I think even using a general practice lawyer is definitely a better route than one of those generic/online forms. They can really tailor it to your specific needs.

As to the steps, I'll let someone who's actually done it outline those.

Bartholomew Roberts
August 27, 2013, 06:03 PM
Have you read this thread in the NFA forums yet?

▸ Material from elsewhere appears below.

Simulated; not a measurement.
{"formula": "RbCeTeSe", "space_group": "R3m", "property": "Bader charges", "method": {"name": "r²SCAN+rVV10, with Bader's analysis of the density", "program": "our DFT code", "known_error": "In our tests on over 100 crystals, our DFT code's and VASP's mean charges of an element differed by 0.01 e in the median, and by about 0.3 e at most, in perchlorates, where our DFT code's match a calculation with all the electrons."}, "notes": ["A Bader charge is not an oxidation state: in a salt it's usually smaller, and in an alloy it also counts how the atoms share the space.", "Our own script averages the atoms' charges, and gives any maximum of the density on a bond between two like atoms of a non-metal or metalloid to those atoms.", "The values leave out spin–orbit coupling.", "The remaining notes are on the crystal's structure and ground state.", "r²SCAN leaves the 4f electron of trivalent Ce at the Fermi level, which can make an insulator a metal. A partly filled 4f shell has several states in r²SCAN, and a calculation can end in one that is up to 0.1 eV per atom above the lowest.", "r²SCAN+rVV10 can choose the wrong magnetic order, or give one to a crystal that really has none."], "caution": "The crystal's structure or ground state is in some doubt; see the notes after the results.", "values": {"mean_charges_e": {"Rb": 0.78, "Ce": 1.77, "Te": -1.23, "Se": -1.32}, "mean_basin_volumes_Å3": {"Rb": 29.6, "Ce": 22.5, "Te": 50.3, "Se": 42.2}}, "structure": {"cell": {"a": 4.523, "c": 24.492}, "sites": [["Rb", "3a", 0, 0, 0], ["Ce", "3a", 0, 0, 0.49], ["Te", "3a", 0, 0, 0.2319], ["Se", "3a", 0, 0, 0.7616]], "relaxed_in": "r²SCAN+rVV10", "starting_structure": "a calculated one from the Open Quantum Materials Database"}, "ground_state": {"method": "r²SCAN+rVV10", "program": "our DFT code", "energy_above_hull_meV_per_atom": 11, "magnetic_order": "antiferromagnetic", "kind_of_order_is_decided_in_this_method": false}, "notes_on_the_results": {"notes": ["The remaining notes are on the crystal's structure and ground state.", "The magnetic order is undecided, since the lowest states are too close to rank with confidence.", "Beside the open 4f shell of trivalent Ce, the gap in r²SCAN+rVV10 usually opens at the 4f levels, and one of this size was typically a third of HSE06's in our tests."]}, "run_times": {"this_property": ["Our DFT code, r²SCAN+rVV10 single point with Bader charges (8 atoms, 128 k-points, spin-polarised): 36 s on 16 vCPUs (AMD EPYC)."]}}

http://www.thehighroad.org/showthread.php?t=719848

As far as what needs to be done just:

1. Form and fund your trust according to state law
2. Find the NFA item you want to buy
3. Buy it as trustee for the trust
4. Fill out paperwork (Form 5320.4 or Form 5320.1) and attach $200 check
5. Wait the rest of your natural life for ATF to get around to checking it

Praxidike
August 27, 2013, 09:43 PM
Thanks "Outlaw Man" and "Bartholomew Roberts" for the advice and info. No Bartholomew, I never noticed the NFA forums, but thanks for point that out to me.

medalguy
August 29, 2013, 12:23 AM
Find an attorney well versed in NFA regulations. There are a lot of special things that really should be included in an NFA trust that a non-knowledgable attorney might miss. Then do just as Bartholomew Roberts suggested.

351 WINCHESTER
August 29, 2013, 10:32 PM
If I want to leave all my guns to my kids can I just will them to them?